§ **Activity**:
Check every line of the material for the word "wavelength". Copy those that have it.

§ **Data supplied**:
Calculated properties

DFT (PBEsol) run on In4PAsSb2 (Amm2) finished: cell volume per atom = 30.5 Å3/atom
PET-MAD-S 1.6 (machine-learned potential) run on zinc-blende ZnS (F-43m) finished: cell volume per atom = 19.6 Å3/atom; vs measured: volume 19.78 Å³/atom (diffraction)
PET-MAD-S 1.6+D3(BJ) (machine-learned potential) run on HfSSe (P3m1) finished: cell volume per atom = 23.6 Å3/atom
GAM run on barium yttrium zirconium oxide Ba₂YZrO₆ (C2/m), -1.2% biaxial strain in the (001) plane finished: cell volume per atom = 16.2 Å3/atom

When Ca3Ag3PAs2 in P-6 (-2.4% biaxial strain parallel to (0001)) is calculated with r2SCAN+D3(BJ)-ATM, the E_strained − E_unstrained is 10.36 meV/atom and the mean in-plane stress σ_∥ (positive = tensile) is -3.494 GPa.
We ran optB88-vdW on bcc Fe in Im-3m and found that its average volume per atom is 11.3 Å³ per atom. Measurements on it find a volume of 11.77 Å³/atom (300 K, diffraction).
When AgIn in P-6m2 is calculated with r2SCAN+rVV10, the average volume per atom is 20.2 Å³ per atom.
We ran rev-vdW-DF2 on WMoO6 in Pm (-2% biaxial strain parallel to (001)) (remark: doubtful) and found that its average electron effective mass is 0.54 m_e.
We ran HSE06@PBE on BaSnP2O8 in C2/m (+0.8% uniaxial strain along [001]) and found that its calculated bandgap is 5.85 eV. Measurements on unstrained BaSnP2O8 (C2/m) find an optical gap of 3.65 eV (UV absorption edge, UV-Vis absorption).
We ran PBE+D3(BJ) on VSSe in P3m1 (+0.8% biaxial strain parallel to (0001)) and found that its average volume per atom is 17.5 Å³ per atom.
We ran DFT-PBEsol on In4AlAs2Sb3 in R3m and found that its calculated density is 5.382 g/cc, its average nearest-neighbour interatomic distance is 2.678 Å, its lattice parameter a is 4.437 Å, its unit cell dimension c is 54.37 Å and its average nearest-neighbor distance at the 4-coordinate Al site is 2.685 Å.
When delafossite CuAlO2 in R-3m (-0.8% biaxial strain parallel to (0001)) is calculated with DFT-PBEsol, the E_strained − E_unstrained is 1.568 meV/atom and the mean in-plane stress σ_∥ (positive = tensile) is -2.866 GPa.
We ran rev-vdW-DF2 on Pb2SnO3 in P21/m and found that its average volume per atom is 19.7 Å³ per atom.
When Ti6SeS5 in P-6m2 (+1.5% biaxial strain parallel to (0001)) is calculated with DFT-PBEsol, the density of states within about 0.4 eV of the Fermi energy is 0.636 states/eV per atom, the E_strained − E_unstrained is 4.583 meV/atom and the mean in-plane stress σ_∥ (positive = tensile) is 3.382 GPa.
We ran MACE-MPA-0 (machine-learned potential) on HfCr3N4 in Cmmm and found that its isotropic shear modulus μ (Hill approximation) is 78.15 GPa, its Young's modulus (Voigt–Reuss–Hill average) is 208.4 GPa, its polycrystalline Poisson's ratio ν (Hill average) is 0.334, its polycrystalline longitudinal sound velocity is 6.064 km s⁻¹, its speed of sound (shear waves, polycrystal) is 3.030 km s⁻¹ and its elastic-constant Debye temperature T_D is 477.5 K.
We ran DFT-PBEsol on PtPd3SiGe3 in Pm and found that its density of states within about 0.2 eV of the Fermi energy is 0.266 states/eV per atom.
We ran MACE-MPA-0 (machine-learned potential) on HfPtS2Se2 in Imm2 and found that its minimum optical phonon frequency ω_min at the Γ point (imaginary modes negative) is 38.00 1/cm.
When InAlO3 in R3m (uniaxially strained by +0.8% along [0001]) is calculated with DFT-PBE, the minimum optical phonon frequency ω_min at the Γ point (imaginary modes negative) is 175.2 1/cm.
We ran revTPSS on HfMoN2 in P4/mmm and found that its calculated bandgap is 0.00 eV.
When NbAs in I41md (-1% biaxial strain parallel to (001)) is calculated with DFT-PBEsol, the lattice parameter a is 3.404 Å, the unit cell dimension c is 11.72 Å, the calculated density is 8.209 g/cc, the average nearest-neighbour interatomic distance is 2.595 Å, the shortest center-to-vertex distance in the As coordination polyhedron is 2.595 Å and the largest As–ligand distance in the first coordination shell is 2.596 Å. Experimentally, unstrained NbAs (I41md) has a = 3.45, c = 11.671 Å (single crystal, 295 K, single-crystal X-ray diffraction). Experimentally, unstrained NbAs (tetragonal, I41md) has a density of 7.93 g/cm³.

Computed values

crystal; space group; system; method; result
TiCu7Al5; C2; -; HISS; N(E) within ~0.4 eV of EF 0.233 states/eV per atom
YPt3Ga4; P4/mmm; -; DFT (PBEsol); N(E) within ~0.4 eV of EF 0.456 states/eV per atom
CaP4; P2_1/c; -; r2SCAN+D3(BJ)-ATM; atomic volume 22.8 Å3/atom
Ir3Zn2; R-3m; -; optB88-vdW; computed E_gap 0.00 eV
Ca6IrAg5; C2/m; Pt_Ag defect (next to 8 Ca), 1 in 15; mBEEF; N(E) within ~0.4 eV of EF 0.519 states/eV per atom
LaPd4Sn2; P4_2/mnm; (001) facet, 10.6 Å film; DFT (PBEsol); N(E) within ~0.2 eV of EF 0.743 states/eV per atom
In2BiSe; Fddd; -; DFT (r2SCAN); "a-axis lattice constant 8.604 angstrom; b 8.629 angstrom; unit-cell parameter c 12.03 angstrom; crystallographic density Dx 7.701 g/cm3; mean nearest-neighbour (NN) spacing 2.906 angstrom; mean nearest-neighbour (NN) distance of selenium for a coordination number of 6 2.986 angstrom"
Li3PrSb2; P-3m1; (10-10) facet, 7.9 Å film; DFT (r2SCAN); "N(E) within ~0.2 eV of EF 0.377 states/eV per atom; spin polarisation near the Fermi level 83.54 %; largest local magnetic moment (spin contribution) 2.203 μ_B"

Calculated properties

At the r²SCAN level, SnPb3SeS3 (space group Pm-3m) (remark: doubtful: it includes the strain energy of another functional's geometry) shows an excess enthalpy over a mechanical mixture of Pm-3m Pb4SeS3 and Pm-3m Sn4SeS3 of 10.95 meV per atom.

First-principles data

| Formula | Space group | Functional | Result |
|---|---|---|---|
| monoclinic UZr3N4 | P2/c, no. 13 | r²SCAN | plasma energy 2.70 eV; root-mean-square Fermi velocity 2.62 ×10⁵ m/s; resistivity–mean free path product (ρλ) 19.2 ×10⁻¹⁶ Ω m²; minimum plasma energy ħω_p 2.50 eV; largest principal plasma frequency 2.94 eV; ρλ product along the best axis 16.5 ×10⁻¹⁶ Ω m² |
| triclinic NpCl2F2 | P-1, no. 2 | HSE | computed band gap 3.3 eV |
| triclinic Li2ThSnCl8 | P-1, no. 2 | HSE | computed minimum direct band gap 4.36 eV; computed band gap with SOC 4.19 eV; computed direct band gap with SOC 4.24 eV |
| monoclinic Ag2CuF4 | C2/m, no. 12 | r2SCAN shifted to the HSE06 gap | computed energy difference ΔE (absorption onset minus band gap) 0.43 eV; direct absorption onset at α = 10 μm⁻¹ 3.44 eV; α at 589 nm (direct transitions only) 0.00 per μm; ideal solar cell efficiency η (thickness L = 0.5 μm, direct absorption) 4.6 % |
| Ba2Cu3Au | Fmmm | r²SCAN | shear modulus 21.0 GPa; modulus of elasticity in tension 54.8 GPa; Poisson's ratio (μ) 0.30; ρ 7.17 g/cc; bulk modulus (K) 46.1 GPa; A^U 0.09 |
| cubic NbWZn4 | F-43m, no. 216 | r²SCAN | unscreened Drude plasma frequency ħω_p 3.67 eV; energy of the lowest-lying plasmon 17.03 eV; solar absorptance α_s (opaque) 46 %; luminous transmittance of a 10 nm thick film 21 %; absorptive part ε_2 of the interband dielectric function averaged from 800 to 2500 nm 30 |
| rhombohedral Ba3CeZrS6 | R-3c, no. 167 | r2SCAN+rVV10 | first-neighbor distance r(Zr–S) 2.61 angstrom; first-neighbor distance r(Ce–S) 2.86 angstrom; first-neighbor distance r(Ba–S) 3.14 angstrom |
| monoclinic SbNS | P21/c, no. 14 | r2SCAN+rVV10 | elastic modulus c46 -1.1 GPa |
| rhombohedral LiTlPb2I6 | R3, no. 146 | r2SCAN+rVV10 | electric field gradient V_zz at Li 0.00 ×10²¹ V/m²; electric field gradient V_zz at Tl 1.50 ×10²¹ V/m²; EFG asymmetry parameter η at the Tl site 0.00 |
| monoclinic CaV2(PO4)3 | C2, no. 5 | r2SCAN+U | formation enthalpy -2.7 eV/atom |
| orthorhombic V2WCr2 | Cmcm, no. 63 | r²SCAN | electric field gradient V_zz at W 2.29 ×10²¹ V/m²; EFG asymmetry parameter η at the W site 0.68 |
| tetragonal Sr2Pt4CuSn3 | P-4m2, no. 115 | r²SCAN | volume 22 A^3/atom |
| Er(ClO4)3·H2O | P-1 | r²SCAN | density of states effective mass for electrons 6.7 m_e; effective DOS N_c (T = 300 K) 4.3e+20 cm^-3; energy of the next conduction band above the lowest one 0.12 eV; density-of-states mass m_d* for holes 27 m_e; N_v at 300 K 3.4e+21 cm^-3; E(VB) − E(VB−1) 0.00 eV |
| hexagonal La2B3Cl | P-6m2, no. 187 | r²SCAN | volume 18 A^3/atom |
| monoclinic Ag3IrF7 | Cm, no. 8 | r²SCAN | hole effective mass along [010] 2.9 m_e; m* of holes at 13° from the c-axis 3.3 m_e; hole effective mass at 13° from the normal to the bc plane 13 m_e |
| orthorhombic Ni4GeP | Pnma, no. 62 | r²SCAN | average Bader charge of Ni 0.10 e; average Bader charge of Ge 0.05 e; average Bader charge of P -0.44 e |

Simulation summary

MnPdAl2 (space group P4/mmm), (110) surface, 4.0 Å film
functional: optB86b-vdW+SOC
density of states within about 0.2 eV of the Fermi level: 0.609 states/eV per atom
largest spin moment on one atom: 2.981 μB
largest orbital moment on one atom, in size: 0.017 μB

Ta2PdAl3(10-10) surface (space group P63/mmc, no. 194), 13.4 Å film
functional: HISS
density of states within about 0.2 eV of the Fermi level: 0.364 states/eV per atom

WMo2Ge6(100) surface (space group Fmmm, no. 69), 7.0 Å film
functional: DFT-PBEsol
density of states within about 0.2 eV of the Fermi level: 0.737 states/eV per atom

Ta2Co3Au2(0001) surface (space group R-3m, no. 166), 19.9 Å film
functional: BEEF-vdW
remark: doubtful: the cells may be in different spin or electronic states, so their differences needn't come from the stated change
density of states within about 0.2 eV of the Fermi level: 0.844 states/eV per atom

Ti2Ni (space group I4/mcm), (100) surface, 11.9 Å film
functional: DFT-PBEsol
density of states within about 0.2 eV of the Fermi level: 1.517 states/eV per atom

Mg3AgCu2 (space group P4/mmm, no. 123)
functional: DFT-PBEsol
density of states within about 0.2 eV of the Fermi level: 0.321 states/eV per atom

TaSn2S4Se2 (space group Cm, no. 8), free-standing 2D crystal, 1 layer
functional: HSE06+D3(BJ)
density of states within about 0.2 eV of the Fermi level: 0.157 states/eV per atom

TiTaCu (space group P4/nmm), (100) surface, 4.8 Å film
functional: DFT-HSE06
density of states within about 0.2 eV of the Fermi level: 0.650 states/eV per atom

PdAg8(100) surface (space group I4/mmm, no. 139), 8.6 Å film
functional: HISS
density of states within about 0.2 eV of the Fermi level: 0.264 states/eV per atom

NiTeS2 (space group R-3m, no. 166)
functional: DFT-PBEsol
density of states within about 0.2 eV of the Fermi level: 0.697 states/eV per atom
mean Fermi velocity: 5.253 10⁵ m/s
elastic constant C11: 106.0 GPa
elastic constant C12: 87.81 GPa
elastic constant C13: 57.56 GPa
elastic constant C33: 195.2 GPa

Mg3RhCu2, (110) film, about 9 Å thick, with In for the outermost Mg
functional: WC
remark: doubtful
density of states within about 0.2 eV of the Fermi level: 0.367 states/eV per atom

Zr2TiZn3(101) surface (space group P4/mmm, no. 123), 12.2 Å film
functional: WC
density of states within about 0.2 eV of the Fermi level: 0.957 states/eV per atom

NbW2Mo(010) surface (space group Immm, no. 71), 9.0 Å film
functional: HISS
density of states within about 0.2 eV of the Fermi level: 0.518 states/eV per atom

La3PSe2 (space group Immm, no. 71)
functional: DFT-HSE06
density of states within about 0.2 eV of the Fermi level: 0.361 states/eV per atom

Zr3Al2(100) surface (space group P42/mnm, no. 136), 11.4 Å film
functional: vdW-DF2
density of states within about 0.2 eV of the Fermi level: 1.238 states/eV per atom

Zr2InAl (space group I-4m2), (100) surface, 10.4 Å film
functional: DFT-PBEsol
density of states within about 0.2 eV of the Fermi level: 0.848 states/eV per atom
Calculated properties

## Nb4BS4 (#140)
DFT-r2SCAN results
mass per unit volume: 3.56 g cm⁻³
decomposition energy (negative if stable): 184 meV/atom
cohesive energy: 5.88 eV/atom
density of states at the Fermi level: 0.21 per eV per atom

## FeZn2 (P4/mmm), (110) surface
DFT-r2SCAN results
workfunction: 4.05 eV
1. Mg3ZnO4 (space group Cmmm), -1.6% uniaxial strain along [010]: PBE distance from zinc to the furthest atom in its first coordination sphere 2.179 Å, mean transverse strain ε_trans 0.513 %
2. W₃Fe (space group R-3m): r2SCAN average DOS within approximately ±0.2 eV of the Fermi level 0.558 states/eV per atom, average vF 5.315 10⁵ m/s, spin polarization ratio near the Fermi energy 31.00 %, largest single-site spin moment (m_max) 2.758 Bohr magnetons
3. TiS₂, atomically thin sheet: GLLB-SC theoretical Eg 0.58 eV
4. PbZrO₃ (space group P4mm), (001)-plane biaxial strain: -1%: PET-MAD-S 1.6 (machine-learned potential) V/N 14.5 Å³/atom [experimental value: unstrained PbZrO3 (Pbam): volume 14.25 Å³/atom (300 K, diffraction)]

Task: estimate the BLYP result for BaSrAsCl (P4/mmm) (remark: doubtful).
Answer: shear modulus (Hill average) 19.33 GPa, Young's modulus (Hill average) 47.74 GPa, elastic constant C11 55.43 GPa, elastic constant C12 21.54 GPa, elastic constant C13 9.13 GPa and elastic constant C33 80.30 GPa

Task: estimate the PW91 result for Cd₃SSeTe (P3m1).
Answer: bulk modulus 46 GPa

Q: What does GGA-PBE give for Li₂Pb₂Mg₂O₅ (P3̄m1)?
A: The volume is 12.2 Å³ per atom.

Task: estimate the HSE06@PBE result for SnSiO₄ (Cmmm).
Answer: computed smallest direct gap 4.182 eV

Q: What does GGA-PBEsol give for Al3P2As (Imm2)?
A: The lowest optical phonon at the zone centre (negative if imaginary) is 106.2 cm⁻¹, the mean electronic relative permittivity is 8.696 and the long-wavelength refractive index (mean over directions) is 2.949.

Q: What does B3LYP give for InGa₃As₂Sb₂ (Cmm2) ((001)-plane biaxial strain: +2%)?
A: The computed band gap is 0.71 eV.

In the lab, Cu3VS4 (P-43m) shows a = 5.37 Å (cubic, P-43m cell) and a density of 4 g/cm³ (sulvanite, specific gravity).
Q: What does GGA-PBEsol give for sulvanite Cu₃VS₄?
A: The lattice constant a is 5.317 Å, the density is 4.085 g/cm³ and the mean distance to the nearest neighbour is 2.227 Å.

Q: What does GGA-PBE give for Pb₂ZrNbO₆ (P4/mmm) (-0.75% uniaxial deformation along [001])?
A: The mean transverse strain is 0.202 %.

Task: estimate the r2SCAN+rVV10 result for an ultrathin sheet of ZrNBr (biaxial strain ε∥ = +2%).
Answer: electron affinity 4.71 eV

Task: estimate the GGA-PBE result for a sheet of TiS2.
Answer: electron affinity 5.72 eV

Task: estimate the CHGNet 0.3.0 (machine-learned potential) result for In₃AlAs₄ (Cm) (+1.5% shear, axes [001] and [010]).
Answer: energy relative to the unstrained cell 0.062 meV/atom and shear stress 0.015 GPa

Task: estimate the GGA-PBEsol result for Cs₂HgSe (Fm3̄m).
Answer: volume 37.8 Å³ per atom

Task: estimate the GGA-PBE result for Sc2BiAlO6 (R3).
Answer: volume 12.2 Å³ per atom

When LaAlO3 (R-3c) at ambient pressure is measured, the volume is 10.85 Å³/atom (diffraction).
Task: estimate the BLYP result for rhombohedral LaAlO₃ (under 9 GPa).
Answer: volume 11.0 Å³ per atom

Task: estimate the GGA-PBEsol result for an ultrathin sheet of Bi₂Se₂Te.
Answer: ionization potential 5.90 eV

Task: estimate the optB86b-vdW result for BaHg (Pm3̄m) (+2% biaxial strain in (001), no Poisson relaxation) (remark: without LO-TO splitting).
Answer: highest zone-center phonon frequency 70 cm⁻¹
formula & space group & case & functional & remark & result \\
\hline
tetragonal W$_2$N (ditungsten nitride) & I4$_1$/amd, tetragonal & random vacancies on the W sublattice, 9% of W sites, equivalent to 6.2 per 100 total lattice sites & r²SCAN on PBEsol geometries & - & approximate W share of the projected DOS at the Fermi level 93 %; approximate N share of the projected DOS at the Fermi level 7 % \\
cubic Ta (tantalum) & Im$\bar{3}$m, cubic & randomly distributed N interstitials, concentration of 12.0 per 100 host sites & r²SCAN on PBEsol geometries & - & approximate Ta share of the projected DOS at the Fermi level 100 %; approximate N share of the projected DOS at the Fermi level 0.0 % \\
Al3Ta & I4/mmm & randomly placed Al atoms on Ta sites, D022 structure, 6.2 per 100 lattice sites, or 25% of the Ta sites & r²SCAN on PBEsol geometries & - & approximate Ta share of the projected DOS at the Fermi level 72 %; approximate Al share of the projected DOS at the Fermi level 28 % \\
tetragonal Al$_3$Ru$_2$ & I4/mmm, tetragonal & randomly distributed O interstitials, concentration of 3.0 per 100 host sites & r²SCAN on PBEsol geometries & - & approximate Al share of the projected DOS at the Fermi level 8 %; approximate Ru share of the projected DOS at the Fermi level 90 %; approximate O share of the projected DOS at the Fermi level 1 % \\
structurally amorphous W$_{80}$O$_{20}$ & - & rapidly cooled from the liquid state & r²SCAN on PBEsol geometries & a learned potential made the glass & approximate W contribution to the projected density of states at the Fermi level 96 %; approximate O contribution to the projected density of states at the Fermi level 4 % \\
orthorhombic ZrSi$_2$ (zirconium disilicide) & Cmcm, orthorhombic & random vacancies on the Si sublattice, 4% of Si sites, equivalent to 2.9 per 100 total lattice sites & r²SCAN on PBEsol geometries & - & approximate Zr share of the projected DOS at the Fermi level 72 %; approximate Si share of the projected DOS at the Fermi level 28 % \\
cubic AlMo$_3$ & Pm$\bar{3}$n, cubic & random substitution of molybdenum by aluminum, 4% of Mo sites, equivalent to 3.1 per 100 total lattice sites & r²SCAN on PBEsol geometries & - & approximate Al share of the projected DOS at the Fermi level 1 %; approximate Mo share of the projected DOS at the Fermi level 99 % \\
tetragonal Al$_3$Os$_2$ & I4/mmm, tetragonal & atomic site-swapping disorder, long-range order parameter 0.00, where 1 is ordered and 0 random, begun with parallel moments & PBEsol & the lattice partly rebuilt itself on relaxing; a cell changed shape, which a film might not allow & approximate Al share of the projected DOS at the Fermi level 6 %; approximate Os share of the projected DOS at the Fermi level 94 % \\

With HSE06, we obtain for the (010) surface of FeAsS in P21/c (8.4 Å film) (remark: doubtful: the step to a band edge, which was taken from another method's bands, may not hold here) a calculated band gap of 0.53 eV. As measured, bulk FeAsS (P21/c) has a band gap of 0.78 eV.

NaAgNpCl6 (P-31c, no. 163)
functional: r2SCAN+U
electrons per atom (filled shells, Ag 4d): 9.9
band centre from the valence band top (filled shells, Ag 4d): -1.30 eV
electrons per atom (filled shells, Np 6d): 2.1
electrons per atom (filled shells, Np 5f): 3.8
band centre from the valence band top (filled shells, Np 5f): -1.20 eV
electrons per atom (filled shells, Cl 3p): 5.4

Sc2Se3 (P-1, no. 2)
functional: r2SCAN
electrons per atom (filled shells, Sc 3d): 1.6
electrons per atom (filled shells, Se 4p): 4.7
band centre from the valence band top (filled shells, Se 4p): -2.36 eV

La5CuPb3 (P63/mcm)
functional: r2SCAN
electrons per atom (filled shells, La 5d): 2.1
band centre from the Fermi level (filled shells, La 5d): -1.53 eV
electrons per atom (filled shells, La 4f): 0.1
band centre from the Fermi level (filled shells, La 4f): -1.19 eV
electrons per atom (filled shells, Cu 3d): 9.7
band centre from the Fermi level (filled shells, Cu 3d): -3.16 eV

BaCaMgAsP (Cmc21)
functional: r2SCAN+rVV10
electrons per atom (filled shells, P 3p): 5.0
band centre from the valence band top (filled shells, P 3p): -1.62 eV

La2Pd5Zn3 (Ibam, no. 72)
functional: r2SCAN
electrons per atom (filled shells, La 5d): 2.2
band centre from the Fermi level (filled shells, La 5d): -2.77 eV
electrons per atom (filled shells, La 4f): 0.2
band centre from the Fermi level (filled shells, La 4f): -2.33 eV
electrons per atom (filled shells, Pd 4d): 9.4
band centre from the Fermi level (filled shells, Pd 4d): -3.17 eV

La2MgIr3P4 (P-4m2, no. 115)
functional: r2SCAN
electrons per atom (filled shells, P 3p): 3.6
band centre from the Fermi level (filled shells, P 3p): -4.51 eV

LaInS3 (P21/m, no. 11)
functional: r2SCAN
electrons per atom (filled shells, S 3p): 4.7
band centre from the valence band top (filled shells, S 3p): -1.99 eV

K2BaZn3F12 (R-3m, no. 166)
functional: r2SCAN
electrons per atom (filled shells, K 3p): 6.0
band centre from the Fermi level (filled shells, K 3p): -10.40 eV
electrons per atom (filled shells, Ba 5p): 5.9
band centre from the Fermi level (filled shells, Ba 5p): -9.00 eV
electrons per atom (filled shells, Zn 3d): 9.7
band centre from the Fermi level (filled shells, Zn 3d): -4.38 eV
Computed values

* MgTlP (R3̄m, No. 166): r2SCAN+rVV10 nearest neighbours (Mg–P) 2.57 Å, nearest neighbours (Tl–P) 3.05 Å
* Pb₂MgO₂Cl₂ (C2/m, No. 12): r2SCAN+rVV10 electron mass (at 12° from a) 0.27 m_e, electron mass (along b) 0.49 m_e, electron mass (at 12° from the normal to the ab plane) 0.91 m_e
* Ba₂CuAg₃Sb₄ (P4̄m2, No. 115): r2SCAN+rVV10 colour CIELAB (L*) 70, colour CIELAB (a*) -1, colour CIELAB (b*) -7, colour CIELAB (C*) 7
* RbTlIrCl₆ (P312, No. 149): r2SCAN+rVV10 shifted to the HSE06 gap refractive index at 589 nm (across c) 1.29, refractive index at 589 nm (along c) 1.93
* Ca₂NpN₃ (C2/m, No. 12): r2SCAN meta-GGA states at Fermi level with spin-orbit coupling 0.14 per eV per atom
* ScPt₆Cu (P4/mmm, No. 123): r2SCAN meta-GGA wavelength (dip in reflectance) 610 nm, reflectance (dip in reflectance) 54 %
* MgZn₂Al₂ (I4/mmm, No. 139): r2SCAN meta-GGA elastic constant (C11) 103 GPa, elastic constant (C12) 74.6 GPa, elastic constant (C13) 32.4 GPa, elastic constant (C33) 171 GPa, elastic constant (C44) 34.6 GPa, elastic constant (C66) 31.5 GPa
* YScInAl (P4mm, No. 99): r2SCAN meta-GGA unscreened plasma energy of free electrons 3.36 eV, least unscreened plasma energy over polarisations 3.15 eV, lowest plasmon 13.23 eV, plasmonic quality −ε1/ε2 at 633 nm 0.04, sunlight absorbed by an opaque piece 42 %, daylight through a 10 nm film 20 %
* K2AgAcF8 (P-1): HSE06 hybrid DFT calculated band gap 2.94 eV
* Pd₆PtAl (P4/mmm, No. 123): r2SCAN meta-GGA calculated band gap 0.00 eV
* FeGeIrO₆ (P3̄1c, No. 163): HSE06 hybrid DFT calculated band gap 0.71 eV
* Y₈C₃Se₃S (R3̄m, No. 166): r2SCAN meta-GGA shear modulus 64.3 GPa, Young's modulus 156 GPa, Poisson ratio 0.22, density 5.25 g/cm³, hydrostatic bulk modulus 91.6 GPa, universal anisotropy index 0.20
* Zn₂AlSb(OH)₁₂ (P3̄, No. 147): r2SCAN+rVV10 energy above hull 4 meV/atom, cohesive energy 4.02 eV/atom, density 3.31 g/cm³, formation energy with spin-orbit coupling -1.440 eV/atom
* Rb₂ZnGe₂O₆ (C222₁, No. 20): HSE06 hybrid DFT calculated band gap 4.80 eV
* CsScBr4 (C2/c): r2SCAN+rVV10 shifted to the HSE06 gap onset of direct absorption at 1 per μm 4.33 eV, calculated onset above band gap 0.09 eV, onset of direct absorption at 10 per μm 4.55 eV, direct absorption at 589 nm 0.00 per μm, efficiency of an ideal solar cell 0.5 μm thick by direct absorption 0.0 %
* La2MgZn (P4/mmm): r2SCAN meta-GGA reflectance (450 nm) 64 %, reflectance (550 nm) 60 %, reflectance (633 nm) 61 %, reflectance (650 nm) 61 %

§ **Result for this exercise**:
A: The lowest optical phonon at the zone centre (negative if imaginary) is 106.2 cm⁻¹, the mean electronic relative permittivity is 8.696 and the long-wavelength refractive index (mean over directions) is 2.949.
* ScPt₆Cu (P4/mmm, No. 123): r2SCAN meta-GGA wavelength (dip in reflectance) 610 nm, reflectance (dip in reflectance) 54 %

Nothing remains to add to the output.